Assignment
Quote exactly the lines from the start of the entries to the one with "[WC] Li3Ga2AlS3O3 (P1): cell", both ends included.

Data for review
We ran r²SCAN on a VMo2CrN4(11-20) slab (P3m1, no. 156) (6.9 Å slab) and found that its electron work function is 4.13 eV.
When a TaMnGe(10-10) slab (P-62m, no. 189) (22.2 Å slab) is calculated with HSE12s (remark: doubtful), the electron work function is 4.28 eV.
When a Pt3Ni5(110) slab (P4/mmm, no. 123) (7.5 Å slab) is calculated with PBEsol, the electron work function is 5.33 eV.
We ran r²SCAN on a PdCu8(100) slab (I4/mmm, no. 139) (7.6 Å slab) and found that its electron work function is 4.39 eV.
When a Pt3Sb2(110) slab (Ibam, no. 72) (11.1 Å slab) is calculated with PBEsol, the electron work function is 4.54 eV.
When a 2D slab of WMo2O8 (P-3m1, no. 164) (1 monolayer) is calculated with r²SCAN+rVV10, the electron work function is 5.86 eV.
When a (001) film of Ba4InO (about 9 Å thick (on the ordered crystal's own axes), with Sr for the outermost Ba) is calculated with HSE06 (remark: doubtful: this k-mesh is coarse for a metal), the electron work function is 2.32 eV.
When the (110) surface of TaWN2 (Cmc21) (4.1 Å film) is calculated with r²SCAN+SOC, the electron work function is 3.47 eV.
When the (100) surface of La4CoBi2 (I4/mmm) (7.4 Å film) is calculated with HSE06, the electron work function is 3.02 eV.
When a Sc2Ni6B(111) slab (Fm-3m, no. 225) (8.6 Å slab) is calculated with HSE06, the electron work function is 4.32 eV.
When the (010) surface of FeCoPt2 (Cm) (5.4 Å film) is calculated with HSE06, the electron work function is 4.67 eV.
When a GeSi3C3Sn(010) slab (Amm2, no. 38) (17.2 Å slab) is calculated with HSE06, the electron work function is 4.97 eV.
[rigid-ion Morse (force field)] MgZnSiGeO6 (R3): cell volume per atom = 9.5 Å3/atom
[WC] Li3Ga2AlS3O3 (P1): cell volume per atom = 13.1 Å3/atom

Task: estimate the BEEF-vdW on rev-vdW-DF2 geometries result for an ordered monolayer of the amine C4H11N (R-NH2 → RNH2*, R = butyl) on bare Cu(111) (3.64 molecules per nm², 1 per cell) (remark: not checked against measurements).
Answer: reaction energy per molecule (from the uncoated surface and the gas, negative if favourable) -0.45 eV and work function of the uncoated surface 4.98 eV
Simulation summary

Task: estimate the PET-OMat-S (machine-learned potential) result for CuAl2PSe2 (I-4m2).
Answer: frequency of the lowest Γ-point optical mode (negative values denote imaginary frequencies) 67.39 cm⁻¹, average κ_L at 300 K 6.661 W/(m K), basal-plane (⊥ c) lattice thermal conductivity at T = 300 K 8.108 W/(m K) and average κ_L at 300 K (isotopically pure) 6.759 W/(m K)

Q: What does SevenNet-l3i5 (machine-learned potential) give for Ni2In (Fd-3m)?
A: The frequency of the lowest Γ-point optical mode (negative values denote imaginary frequencies) is 47.97 cm⁻¹.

Computed values

We ran HLE16 on Cs2Pt2NiSe4 (Fmmm, orthorhombic) (remark: doubtful) and found that its hole mass (harmonic mean over directions) is 3.013 m_e.

When lead replacing aluminum (PbAl) in ZnInAlTe4 (I-4, tetragonal) (1/5 substitution) is calculated with r²SCAN, the net spin moment of the cell is 1 μB and the largest spin moment on one atom is 0.125 μB.

When neutral boron in an interstitial position (B_i) in Ta4VN5 (P-6m2, hexagonal) (40-atom simulation cell) is calculated with HSE, the density of states within about 0.4 eV of the Fermi level is 0.128 states/eV per atom.

We ran r²SCAN on the (110) facet of BaSr4Ca (P4/mmm, tetragonal) (13.3 Å thick layer) and found that its density of states within about 0.2 eV of the Fermi level is 1.384 states/eV per atom.

When the (110) surface of Y2CuO4 (Cmce) (9.8 Å film) is calculated with HSE, the calculated smallest direct gap is 1.094 eV.

We ran PET-MAD-S 1.6 (machine-learned potential) on the (010) facet of MgPb2SnSe4 (C2/m, monoclinic) (8.3 Å thick layer) and found that its surface energy is 0.3 J/m².

When the (10-10) facet of ZrPdSn (P63/mmc, hexagonal) (12.1 Å thick layer) is calculated with GGA-PBEsol, the surface energy is 1.6 J/m².

We ran GW (G₀W₀@PBE) on beta-Li3TaO4 (C2/c) and found that its calculated widest gap near the Fermi level is 6.572 eV and its calculated gap between filled and empty levels is 6.572 eV. In experiments on it, the smallest direct gap is 4.85 eV (diffuse reflectance).

When SnPt11Al4 (P4/mmm, tetragonal) (middle dopant pair) is calculated with SOGGA (remark: doubtful: it includes the strain energy of another functional's geometry), the interaction energy of the pair (negative for attraction) is 0.586 eV.

We ran M11-L on Cu7Ag (P-6m2, hexagonal) and found that its density of states within about 0.4 eV of the Fermi level is 0.283 states/eV per atom.

We ran r²SCAN on the (001) facet of YPt2Ge (Pnma, orthorhombic) (8.3 Å thick layer) and found that its calculated band gap is 0.0 eV.

When the (010) facet of Zr3TaN2 (Cmcm, orthorhombic) (11.0 Å thick layer) is calculated with HSE (remark: doubtful: it includes the strain energy of another functional's geometry), the surface energy is 2.3 J/m².

We ran r²SCAN+rVV10 on gallium replacing zinc (GaZn) in ZnAl2Se4 (zinc aluminum selenide) (P-42m, tetragonal) (1/8 substitution) and found that its net spin moment of the cell is 0.990 μB and its largest spin moment on one atom is 0.255 μB.

We ran HSE06+D3(BJ) on antimony replacing tin (SbSn) in HfTaSn2S8 (C2/m, monoclinic) (1/4 substitution) and found that its substitution energy is 1.4 eV.

We ran HSE12s on neutral antisite aluminum on the hafnium sublattice (AlHf) in Hf2Ga2Al (Fdd2, orthorhombic) (30-atom simulation cell) and found that its density of states within about 0.4 eV of the Fermi level is 0.375 states/eV per atom.

When silicon replacing aluminum (SiAl) in Cu2ZnAlSe4 (I-42m, tetragonal) (1/4 substitution) is calculated with GGA-PBEsol, the density of states within about 0.4 eV of the Fermi level is 0.434 states/eV per atom.

When As substituting for O in Ba2SrSeO6 (Fm-3m) (1 in 24) is calculated with HSE (remark: doubtful: it includes the strain energy of another functional's geometry), the substitution energy is 7.0 eV.

We ran PET-MAD-S 1.6 (machine-learned potential) on MoSiC2 (R3m) and found that its elastic constant C44 is 80.63 GPa, its Poisson's ratio (Hill average) is 0.283, its longitudinal speed of sound in a polycrystal is 8.128 km/s, its transverse speed of sound in a polycrystal is 4.468 km/s and its elastic Debye temperature is 656.6 K.

When Ru3PtPd2Si3 (Pm) is calculated with r²SCAN, the lattice constant a is 6.095 Å, the lattice constant b is 3.772 Å and the lattice constant c is 6.174 Å.

We ran HSE on a (0001) film of Mn3Co (about 8 Å thick, with Ni for the outermost Co) and found that its calculated band gap is 0.0 eV.

When the (110) facet of CaBiO2I (Cmcm, orthorhombic) (10.5 Å thick layer) is calculated with HSE, the surface energy is 0.6 J/m².

We ran SevenNet-0 (machine-learned potential) on Zn3BiI3 (Pm, monoclinic) and found that its shear modulus (Hill average) is 6.36 GPa, its Young's modulus (Hill average) is 16.78 GPa, its highest zone-centre vibration of the computed cell is 179.8 cm⁻¹, its Poisson's ratio (Hill average) is 0.320, its longitudinal speed of sound in a polycrystal is 2.187 km/s and its transverse speed of sound in a polycrystal is 1.126 km/s.

When HfRhNiZn (I-4m2, tetragonal) is calculated with GGA-PBEsol, the volume is 14 Å³ per atom.

We ran r²SCAN+D3(BJ) on a 2D slab of Mo2Se3Te (Pm, monoclinic) (2L) and found that its calculated band gap is 0.0 eV. When Mo2Se3Te (alloy, P63/mmc) is measured, the optical gap is 1.42 eV (1 layer, photoluminescence peak).

We ran HSE on nitrogen replacing arsenic (NAs) (next to 4 In) in In3Ga2As2Sb3 (C2, monoclinic) (1/6 substitution) and found that its calculated gap between filled and empty levels is 0.000 eV.

When SrPtIn (P-62m) is calculated with LDA, the density of states within about 0.2 eV of the Fermi level is 0.554 states/eV per atom.

When FeCoRu2Ga4 (I4mm, tetragonal) is calculated with BEEF-vdW, the density of states within about 0.4 eV of the Fermi level is 0.723 states/eV per atom, the spin polarisation near the Fermi level is -31.14 % and the largest spin moment on one atom is 1.998 μB.

When scandium replacing hafnium (ScHf) in Hf2PdCu (P4/mmm, tetragonal) (1/16 substitution) is calculated with MACE-MPA-0 (machine-learned potential), the substitution energy is -0.4 eV.

When the (10-10) facet of hexagonal barium bromide (7.3 Å thick layer) is calculated with r²SCAN, the ionization potential is 7.4 eV.

When a neutral Br interstitial in Ba4PtPdBr2 (P2/m) (32-atom cell, from the pure elements) is calculated with vdW-DF-cx (remark: doubtful: it includes the strain energy of another functional's geometry), the formation energy is -2.7 eV.

When the (11-20) facet of UHg2 (P6/mmm, hexagonal) (7.6 Å thick layer) is calculated with HSE, the work function is 3.9 eV.

When the (110) surface of LiNi2Si (Fm-3m) (9.7 Å film) is calculated with mBEEF, the density of states within about 0.2 eV of the Fermi level is 0.540 states/eV per atom.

Simulation summary

Calculations on a nanosheet of C₂N₂H₅Cl (#36) (2 layers thick) with HISS (remark: doubtful) yield a conduction band minimum below the vacuum level of 2.45 eV.

With r2SCAN+D4, we obtain for the (100) face of cadmium zinc sulfide (CdZn₂S₃) (#44) (3.9 Å thick) a conduction band minimum below the vacuum level of 3.33 eV.

With HSE06@PBE, we obtain for the (112̄0) face of Cd₂SSe (#156) (8.4 Å thick) a conduction band minimum below the vacuum level of 4.06 eV.

Calculations on a nanosheet of zirconium tin sulfide (ZrSn₄S₁₀) (#12) (2 layers thick) with rVV10 yield a conduction band minimum below the vacuum level of 5.92 eV.

With DFT (PBEsol), we obtain for the (101̄0) face of rubidium sodium iridium bromide (Rb₂NaIrBr₆) (#164) (12.7 Å thick) a conduction band minimum below the vacuum level of 3.03 eV.

Calculations on the (0001) face of CaSn₂Bi₂ intermetallic (#166) (8.9 Å thick) with DFT (r2SCAN) yield a conduction band minimum below the vacuum level of 3.62 eV.

Calculations on a nanosheet of zirconium vanadium tin selenide (ZrV₂SnSe₈) (#5) (2 layers thick) with rMS-RPBEl yield a conduction band minimum below the vacuum level of 5.37 eV.

Calculations on the (010) face of Ba₄GeBr₄ (#12) (9.5 Å thick) with DFT (r2SCAN) yield a conduction band minimum below the vacuum level of 1.69 eV.

Calculations on the neutral selenium vacancy (VSe) (site 3 of 3) in a sheet of Hf₃TiS₅Se₃ (supercell size: 36 atoms) with hybrid DFT (HSE06) (remark: doubtful: a missing or small moment may come from starting with too little spin, or none) yield a conduction band minimum below the vacuum level of 4.89 eV.

Calculations on the (100) face of potassium gold bromide (KAuBr₃) (#12) (10.8 Å thick) with optB88-vdW yield a conduction band minimum below the vacuum level of 5.08 eV.

Calculations on the (110) face of SnSiGe₂ (#44) (H-capped slab of thickness 11.8 Å) with DFT-LDA yield a conduction band minimum below the vacuum level of 3.75 eV.

With DFT (PBEsol), we obtain for the (112̄0) face of Al₃B₂As₅ (#160) (3.7 Å thick) a conduction band minimum below the vacuum level of 4.31 eV.

With vdW-DF, we obtain for a (100) surface slab of magnesium tantalum nitride (Mg₂TaN₃) (thickness ≈ 10 Å, indexed as {11-20} in the underlying hexagonal cell) a conduction band minimum below the vacuum level of 1.72 eV.

With hybrid DFT (HSE06), we obtain for lead-site germanium (GePb) in a sheet of PbFAt (1 out of 8) (remark: doubtful) a conduction band minimum below the vacuum level of 4.13 eV.

With DFT-LDA, we obtain for the (010) surface of Cd3HgO4 (Pmn21) (12.7 Å film) a conduction band minimum below the vacuum level of 6.04 eV.

With DFT (PBEsol), we obtain for the (010) face of Bi₂InS₄I (#12) (7.9 Å thick) a conduction band minimum below the vacuum level of 3.97 eV.

Calculations on the (110) face of Ra₂PbTeO₆ (#225) (9.2 Å thick) with hybrid DFT (HSE06) yield a conduction band minimum below the vacuum level of 3.29 eV.

With DFT-LDA, we obtain for a nanosheet of CrSeI (#11) (1L nanosheet) a conduction band minimum below the vacuum level of 4.64 eV.

Calculations on the (100) face of calcium hafnium zirconium nitride (Ca₃HfZr₂N₆) (#12) (21.1 Å thick) with HSEsol yield a conduction band minimum below the vacuum level of 2.48 eV.

With hybrid DFT (HSE06), we obtain for the (110) surface of Sr2CaBN3 (P4/mmm) (10.4 Å film) a conduction band minimum below the vacuum level of 1.33 eV.

Calculations on the (010) surface of Hg2InSe (C2/m) (10.2 Å film) with hybrid DFT (HSE06) yield a conduction band minimum below the vacuum level of 4.35 eV.

With DFT (r2SCAN), we obtain for the (010) face of silver manganese chromium sulfide (Ag₂MnCr₂S₆) (#12) (5.1 Å thick) (remark: doubtful: the run may have ended in a false, metastable or unconverged electronic or spin state) a conduction band minimum below the vacuum level of 5.03 eV.

With DFT-LDA, we obtain for the (100) face of Ga₆PAs₅ (#5) (11.9 Å thick) a conduction band minimum below the vacuum level of 4.09 eV.

Calculations on the (010) face of strontium orthogermanate (#70) (13.0 Å thick) with r2SCAN+D3(BJ)-ATM yield a conduction band minimum below the vacuum level of 2.22 eV.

Exercise response
We ran r²SCAN on a VMo2CrN4(11-20) slab (P3m1, no. 156) (6.9 Å slab) and found that its electron work function is 4.13 eV.
When a TaMnGe(10-10) slab (P-62m, no. 189) (22.2 Å slab) is calculated with HSE12s (remark: doubtful), the electron work function is 4.28 eV.
When a Pt3Ni5(110) slab (P4/mmm, no. 123) (7.5 Å slab) is calculated with PBEsol, the electron work function is 5.33 eV.
We ran r²SCAN on a PdCu8(100) slab (I4/mmm, no. 139) (7.6 Å slab) and found that its electron work function is 4.39 eV.
When a Pt3Sb2(110) slab (Ibam, no. 72) (11.1 Å slab) is calculated with PBEsol, the electron work function is 4.54 eV.
When a 2D slab of WMo2O8 (P-3m1, no. 164) (1 monolayer) is calculated with r²SCAN+rVV10, the electron work function is 5.86 eV.
When a (001) film of Ba4InO (about 9 Å thick (on the ordered crystal's own axes), with Sr for the outermost Ba) is calculated with HSE06 (remark: doubtful: this k-mesh is coarse for a metal), the electron work function is 2.32 eV.
When the (110) surface of TaWN2 (Cmc21) (4.1 Å film) is calculated with r²SCAN+SOC, the electron work function is 3.47 eV.
When the (100) surface of La4CoBi2 (I4/mmm) (7.4 Å film) is calculated with HSE06, the electron work function is 3.02 eV.
When a Sc2Ni6B(111) slab (Fm-3m, no. 225) (8.6 Å slab) is calculated with HSE06, the electron work function is 4.32 eV.
When the (010) surface of FeCoPt2 (Cm) (5.4 Å film) is calculated with HSE06, the electron work function is 4.67 eV.
When a GeSi3C3Sn(010) slab (Amm2, no. 38) (17.2 Å slab) is calculated with HSE06, the electron work function is 4.97 eV.
[rigid-ion Morse (force field)] MgZnSiGeO6 (R3): cell volume per atom = 9.5 Å3/atom
[WC] Li3Ga2AlS3O3 (P1): cell volume per atom = 13.1 Å3/atom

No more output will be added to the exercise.